Reporting Mary Bubala
BALTIMORE (WJZ) — October is National Bullying Awareness Month. It’s also the month Grace McComas would have turned 17.
The Howard County teen took her own life after relentless cyberbullying.
Mary Bubala reports her cousins are marking her birthday by inviting all of us to be kind online.
Easter Sunday 2012–Grace McComas ended her life after nearly a year of cyberbullying. Her cousins, Katie, Haley, Michaela, Ellie and Carolina McComas–all students at Notre Dame Prep in Towson–turned their sorrow into action.
“This day is called Kindness for Grace. And we are hoping the Internet is super positive today and that everyone sends awesome messages to each other,” said Haley McComas, cousin.
Kindness for Grace started on her birthday last year. More than 10,000 people sent out positive texts, posts, pictures and tweets.

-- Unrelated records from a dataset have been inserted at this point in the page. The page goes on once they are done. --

compound	space group	system	method	remark	substitution energy [eV]
WNiP	#157	S replacing P (S_P) (3-fold site), 1 in 9	PET-OMat-S (machine-learned potential)	-	1.79
SrMg4Pd2	#136	Ni replacing Pd (Ni_Pd), 1 in 8	MACE-MPA-0 (machine-learned potential)	-	1.38
Zr6N5	#12	F replacing N (F_N) (site 1 of 3), 1 in 15	r2SCAN+D3(BJ)-ATM	doubtful: it includes the strain energy of another functional's geometry	0.63
barium yttrium oxide	#227	Rb replacing Ba (Rb_Ba), 1 in 8	PBEsol	-	4.58
MgTi5N6	#12	Bi replacing Ti (Bi_Ti) (site 1 of 3), 1 in 15	PET-OMAD-S (machine-learned potential)	-	8.92
CsAlTe2	#5	I replacing Te (I_Te) (4-fold site), 1 in 16	PBEsol+D3	doubtful: it includes the strain energy of another functional's geometry	0.18
KTlO2	#166	S replacing O (S_O), 1 in 26	WC	doubtful: it includes the strain energy of another functional's geometry	1.80
VSn2TaSe8	#10	Bi replacing Se (Bi_Se) (next to 1 Sn and 2 Ta), 1 in 16	rVV10	-	0.67
L12 AuCu3	Pm-3m	Re substituting for Au, 1 in 8	PET-OMat-S (machine-learned potential)	-	2.16
In3BN4	#215	Si replacing B (Si_B), 1 in 8	r2SCAN	-	-2.18
D0c AlPt<sub>3</sub>	-	Bi atom occupying an Al lattice site, 1/8 substitution	r2SCAN	-	3.10
PdCu6	#166	Zn replacing Cu (Zn_Cu) (site 3 of 3), 1 in 24	HSE06	-	-0.48
CoSi4	P3121	Sn substituting for Si (site 2 of 3), 1 in 24	HSE06	-	0.83
Cd5ZnS5Te	P3m1	Ag substituting for Cd (site 3 of 5), 1 in 20	r2SCAN+D3(BJ)	-	1.75
Mo3Ru	Pm-3n	Ag substituting for Ru, 1 in 8	PBEsol	-	1.37
HfZrIr4Zn2	P4/mmm	Ti substituting for Zr, 1 in 4	PET-OMat-S (machine-learned potential)	-	-0.04
Cu2HgSnSSe3	#8	Ga replacing Sn (Ga_Sn), 1 in 4	BEEF-vdW	doubtful: it includes the strain energy of another functional's geometry	-0.45
Ta2CSeTe	#156	Si replacing C (Si_C), 1 in 7	PET-OMAD-S (machine-learned potential)	doubtful: it includes the strain energy of another functional's geometry	1.67
Ba3MnSn2O9	#164	Nb replacing Sn (Nb_Sn), 1 in 4	r2SCAN	doubtful: it includes the strain energy of another functional's geometry	-4.85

“Our intention was to honor our cousin and her memory. She was always a kind, loving person so we really wanted to spread her spirit out to anyone that might have also experienced or is still experiencing cyberbullying, and we wanted to use her love and her memory to promote kindness online,” said Michaela McComas.
Grace McComas’ death impacted so many across Maryland and led to a new law that just took effect with fines or prison time for cyberbullying.
The Ravens’ Ray Rice helped pass Grace’s Law. The running back is supporting Kindness for Grace Day and he designed a T-shirt for the campaign called “Be Good to Each Other.”
Grace’s cousins are passing out ribbons in her favorite color: blue. All of their efforts focusing on words that heal, not harm: Kindness for Grace.
“No matter where you are, you can help spread kindness,” said Haley McComas.